__Excerpt__.
★ ★ ★ ★ ★ ★ ★

GENERAL LEWIS MACKENZIE:
PAID SERBIAN LOBBYIST AND OUTSPOKEN SREBRENICA GENOCIDE DENIER

Originally published at
http://srebrenicamassacregenocidemassgraves.wordpress.com/2006/11/25/general-lewis-mackenzie-srebrenica-denier-exposed-as-a-serbian-lobbyist/

General Lewis MacKenzieGen. Lewis MacKenzie, the former commander of the United Nations Protection Force (UNPROFOR) in Bosnia is an outspoken Srebrenica genocide denier.

On July 14, 2005 edition of Canada’s The Globe and Mail, under “The Real Story Behind Srebrenica“, he stated:

Evidence given at The Hague war crimes tribunal casts serious doubt on the figure of “up to” 8,000 Bosnian Muslims massacred. That figure includes “up to” 5,000 who have been classified as missing. More than 2,000 bodies have been recovered in and around Srebrenica, and they include victims of the three years of intense fighting in the area. The math just doesn't support the scale of 8,000 killed…. It’s a distasteful point, but it has to be said that, if you’re committing genocide, you don’t let the women go since they are key to perpetuating the very group you are trying to eliminate. Many of the men and boys were executed and buried in mass graves.

As an alternative to Lewis MacKenzie’s make-believe denials, read Facts: 8,106 killed in Srebrenica Genocide.

While it is difficult to ascertain exactly how much has been directed towards payment for speakers and journalists, the SUC [Serbian Unity Congress] and Serbnet have set up a special fund for this purpose. Based on former UN General Lewis MacKenzie’s own admission which was later corroborated by Serbnet — that he was receiving over $15,000 per speaking engagement — the amount spent on MacKenzie represents more than what the SUC is paying to PR firms such as Manatos and Manatos, Inc. (source).

★ ★ ★ ★ ★ ★ ★

__Try it__. According to the text on General Lewis MacKenzie, which Canadian newspaper carried his statement under "The Real Story Behind Srebrenica" on July 14, 2005?

__Provided material__.
★ ★ ★ ★ ★ ★ ★

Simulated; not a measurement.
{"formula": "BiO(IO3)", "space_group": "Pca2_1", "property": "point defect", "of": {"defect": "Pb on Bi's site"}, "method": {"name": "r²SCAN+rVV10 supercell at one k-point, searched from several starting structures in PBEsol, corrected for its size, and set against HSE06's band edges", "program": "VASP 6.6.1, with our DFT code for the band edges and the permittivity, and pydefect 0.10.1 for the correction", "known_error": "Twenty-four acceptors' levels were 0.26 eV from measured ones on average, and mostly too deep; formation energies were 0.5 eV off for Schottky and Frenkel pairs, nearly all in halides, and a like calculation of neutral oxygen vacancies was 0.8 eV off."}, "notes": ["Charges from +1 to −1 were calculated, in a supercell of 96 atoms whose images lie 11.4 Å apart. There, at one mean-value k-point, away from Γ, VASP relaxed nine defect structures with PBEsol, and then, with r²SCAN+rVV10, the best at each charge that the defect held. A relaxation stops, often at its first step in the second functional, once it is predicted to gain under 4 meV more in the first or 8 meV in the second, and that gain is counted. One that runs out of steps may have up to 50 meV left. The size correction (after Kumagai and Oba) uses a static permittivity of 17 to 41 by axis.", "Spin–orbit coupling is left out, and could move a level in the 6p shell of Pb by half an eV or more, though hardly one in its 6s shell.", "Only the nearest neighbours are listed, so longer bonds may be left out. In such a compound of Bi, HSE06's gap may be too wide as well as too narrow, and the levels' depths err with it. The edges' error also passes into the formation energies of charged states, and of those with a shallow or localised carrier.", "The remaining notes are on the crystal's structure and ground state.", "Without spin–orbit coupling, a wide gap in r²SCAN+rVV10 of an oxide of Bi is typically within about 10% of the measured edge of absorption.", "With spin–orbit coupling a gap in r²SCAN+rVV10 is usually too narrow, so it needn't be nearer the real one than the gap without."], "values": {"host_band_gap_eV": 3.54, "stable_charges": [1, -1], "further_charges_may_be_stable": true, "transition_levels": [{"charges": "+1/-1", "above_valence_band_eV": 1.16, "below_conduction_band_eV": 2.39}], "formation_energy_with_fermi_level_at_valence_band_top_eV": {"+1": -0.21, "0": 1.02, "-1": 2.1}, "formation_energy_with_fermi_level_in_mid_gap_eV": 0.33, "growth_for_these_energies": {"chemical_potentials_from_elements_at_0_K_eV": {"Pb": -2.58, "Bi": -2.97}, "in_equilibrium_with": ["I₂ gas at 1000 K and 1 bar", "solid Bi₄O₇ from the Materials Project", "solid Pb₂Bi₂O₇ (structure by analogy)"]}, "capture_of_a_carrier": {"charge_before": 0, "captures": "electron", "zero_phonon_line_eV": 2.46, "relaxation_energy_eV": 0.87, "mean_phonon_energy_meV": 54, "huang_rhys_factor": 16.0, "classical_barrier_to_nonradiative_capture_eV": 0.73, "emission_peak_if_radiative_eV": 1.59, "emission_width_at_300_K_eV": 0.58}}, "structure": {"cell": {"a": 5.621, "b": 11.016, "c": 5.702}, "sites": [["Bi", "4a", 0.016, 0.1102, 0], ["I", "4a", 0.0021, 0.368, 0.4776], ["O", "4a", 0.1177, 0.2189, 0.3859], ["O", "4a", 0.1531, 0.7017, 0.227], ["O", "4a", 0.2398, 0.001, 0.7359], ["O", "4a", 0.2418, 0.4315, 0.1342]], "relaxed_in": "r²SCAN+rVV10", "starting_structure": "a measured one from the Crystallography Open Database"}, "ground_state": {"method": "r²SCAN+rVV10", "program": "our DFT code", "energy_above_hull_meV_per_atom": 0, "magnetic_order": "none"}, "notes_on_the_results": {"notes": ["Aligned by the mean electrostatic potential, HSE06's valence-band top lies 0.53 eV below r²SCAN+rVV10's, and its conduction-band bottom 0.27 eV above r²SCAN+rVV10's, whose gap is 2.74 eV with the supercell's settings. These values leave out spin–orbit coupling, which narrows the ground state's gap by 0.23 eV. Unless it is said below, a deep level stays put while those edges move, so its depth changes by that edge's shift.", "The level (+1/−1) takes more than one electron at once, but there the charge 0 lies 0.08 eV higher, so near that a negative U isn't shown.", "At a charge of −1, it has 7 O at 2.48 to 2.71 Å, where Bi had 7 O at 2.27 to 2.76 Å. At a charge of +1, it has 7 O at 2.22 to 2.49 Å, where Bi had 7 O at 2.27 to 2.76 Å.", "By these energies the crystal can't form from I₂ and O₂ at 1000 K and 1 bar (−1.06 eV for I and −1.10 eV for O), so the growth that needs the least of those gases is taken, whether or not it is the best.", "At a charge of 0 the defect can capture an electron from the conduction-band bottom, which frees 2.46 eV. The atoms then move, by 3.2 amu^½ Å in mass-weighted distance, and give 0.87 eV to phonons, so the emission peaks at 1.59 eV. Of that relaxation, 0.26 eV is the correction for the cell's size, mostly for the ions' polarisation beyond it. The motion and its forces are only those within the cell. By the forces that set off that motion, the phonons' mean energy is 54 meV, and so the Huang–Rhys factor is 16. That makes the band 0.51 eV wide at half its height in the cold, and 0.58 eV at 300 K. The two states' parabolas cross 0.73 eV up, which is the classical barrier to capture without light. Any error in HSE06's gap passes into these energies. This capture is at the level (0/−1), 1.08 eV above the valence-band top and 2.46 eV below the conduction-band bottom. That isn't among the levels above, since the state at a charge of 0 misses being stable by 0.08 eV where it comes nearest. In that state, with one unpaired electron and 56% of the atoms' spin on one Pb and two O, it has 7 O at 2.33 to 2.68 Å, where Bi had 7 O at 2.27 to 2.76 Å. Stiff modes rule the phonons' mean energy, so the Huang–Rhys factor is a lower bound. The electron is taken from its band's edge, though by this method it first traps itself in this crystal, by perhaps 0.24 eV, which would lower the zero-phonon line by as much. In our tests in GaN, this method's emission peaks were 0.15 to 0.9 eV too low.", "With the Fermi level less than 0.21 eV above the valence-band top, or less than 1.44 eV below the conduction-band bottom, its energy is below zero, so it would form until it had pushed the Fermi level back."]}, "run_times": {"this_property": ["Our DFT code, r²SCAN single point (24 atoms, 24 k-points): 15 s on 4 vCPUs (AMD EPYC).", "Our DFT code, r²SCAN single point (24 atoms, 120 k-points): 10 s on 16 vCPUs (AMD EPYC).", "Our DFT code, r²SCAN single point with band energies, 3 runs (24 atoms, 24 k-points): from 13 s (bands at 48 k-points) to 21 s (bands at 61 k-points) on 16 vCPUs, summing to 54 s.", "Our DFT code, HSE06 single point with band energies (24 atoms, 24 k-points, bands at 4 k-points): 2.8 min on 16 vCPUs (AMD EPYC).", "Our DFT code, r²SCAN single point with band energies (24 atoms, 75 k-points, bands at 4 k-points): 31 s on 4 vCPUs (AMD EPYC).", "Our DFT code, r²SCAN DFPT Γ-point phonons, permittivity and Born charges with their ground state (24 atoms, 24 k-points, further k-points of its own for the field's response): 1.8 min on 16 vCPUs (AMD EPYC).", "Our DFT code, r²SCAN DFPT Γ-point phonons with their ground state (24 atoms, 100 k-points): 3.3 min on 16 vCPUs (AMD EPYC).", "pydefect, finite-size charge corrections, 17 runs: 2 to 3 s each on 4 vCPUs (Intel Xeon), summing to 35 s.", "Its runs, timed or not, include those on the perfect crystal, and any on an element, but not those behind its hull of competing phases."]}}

★ ★ ★ ★ ★ ★ ★

__Task result__. The Globe and Mail